Interstate-20 and two US highways feed into Tuscaloosa, making Coleman Coliseum conveniently accessible for fans traveling from any direction.


There is plenty free parking in the area, the most convenient located in the Capstone parking garage along Paul Bryant Drive. Shuttle buses are also available to bring fans back and forth from the parking lots a bit further out from Coleman Coliseum.


The Coliseum has entry points on all four sides, but most fans enter through either the main front lobby, or via the entry on the 2nd Avenue side of the building, where there is also a large pre-paid parking area.


Narrow concourses contend with security screening and ticket scanning, making things a bit of a challenge to navigate. The concourse runs completely around the arena, and not in view of the court. The massiveness of the seating is broken up intermittently with crossways, but given the size of the seating sections, especially for seating at the end of the floor, it does not seem to be nearly enough.

 

Return on Investment   4

Ticket prices start at $30 for seats in the upper reaches of the seating area, which might initially seem a bit high. However, when considering there is free parking available, the $30 does seem to be a bit more palatable.


Concession prices are typical of sports stadiums, so the inflated prices should not come as much of a surprise.


Overall, basic ticket prices start at a rather reasonable rate when factoring in typical costs. However, make sure to check out the secondary market, because even after fees, those prices can still save you $10 on an individual ticket.

 

Extras   4

Even before heading into Coleman Coliseum, the Sarah Patterson Champions Plaza recognizes the founding of each of Alabama’s varsity athletic programs, with a brief history and recognition of the conference and national championships won by each program.


Along the lines of points of interest even before entering Coleman Coliseum, the Paul “Bear” Bryant statue, located at the end of Coliseum Drive, primarily showcases the history of Alabama’s most cherished program throughout the years.


Inside the concourse, fans are reminded of the legends of Coleman Coliseum with displays of past Crimson Tide stars, including Latrell Sprewell and Robert Horry, among several others. Also included are biographies of the careers of the current head coach, Nate Oates, along with legendary coaches C.M. Newton and Wimp Sanderson, found on the wall of the concourse not far from the main entry point. Each large photo is accompanied by a synopsis of the careers of each coach.

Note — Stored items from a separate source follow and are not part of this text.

Computed values

compound  space group  case  functional  average surface formation energy [J/m²]  offset of occupied surface levels above the VB edge [eV]  mean tensile surface stress averaged over in-plane directions [N/m]
CLiNaO3(011) surface  P1, #1  terminated by Li over Li and O and, on the other side, terminated by Na over Na and O  r²SCAN  0.62  0.36  0.7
| Crystal | Symmetry | System | Functional | Result |
|---|---|---|---|---|
| calcite lutetium borate | R-3c, #167 | (0001) biaxial strain, ε = +1% | CHGNet 0.3.0 (machine-learned potential) | strain energy E<sub>s</sub> 1.688 meV atom⁻¹; mean in-plane stress σ<sub>∥</sub> (positive = tensile) 2.421 GPa |
| Sn<sub>2</sub>Ge<sub>5</sub>Si | I-42m, #121 | (001) biaxial strain, ε = +1% | GFN1-xTB (tight binding) | strain energy E<sub>s</sub> 1.336 meV atom⁻¹; mean in-plane stress σ<sub>∥</sub> (positive = tensile) 0.847 GPa |
| MnZrO3 | R-3 | +1.6% uniaxial strain along [1-100], other dimensions held | PET-OMat-S (machine-learned potential) | strain energy E<sub>s</sub> 2.572 meV atom⁻¹; uniaxial stress (tension positive) 4.017 GPa |
| beta-NiMn | - | (001) biaxial strain, ε = +1% | PET-OMat-S (machine-learned potential) | strain energy E<sub>s</sub> 0.851 meV atom⁻¹; mean in-plane stress σ<sub>∥</sub> (positive = tensile) 1.124 GPa |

Lastly, Alabama mascot Big Al is an ever-present part of the game presentation during timeouts and for halftime entertainment.


 

Final Thoughts

The current state of basketball facilities has been a story of unfulfilled dreams – formal proposals for either major upgrades to Coleman, or a completely new arena, began to be made public in 2018, but any tangible progress has yet to become reality.


Coleman Coliseum is at a point where real progress needs to be made for the sake of the future of Alabama basketball. Initially, thought was given to gutting the inside of the facility and rebuilding from the inside out, but that was in 2018, and those plans never came to fruition. More recently, plans have come together to completely replace Coleman Coliseum with what is currently referred to as “Competition Arena”; while plans for the new arena have been released, there is no projected date for when construction might begin.


In its current state, Coleman Coliseum leaves much to be desired. Its saving grace is that fans do fill the arena with a great deal of excitement, and Alabama typically has a highly competitive team in the SEC. Given the upgrades many other athletic facilities have seen in recent years, however, the time has come to invest in the future of basketball at Alabama with a new (or at least improved) facility.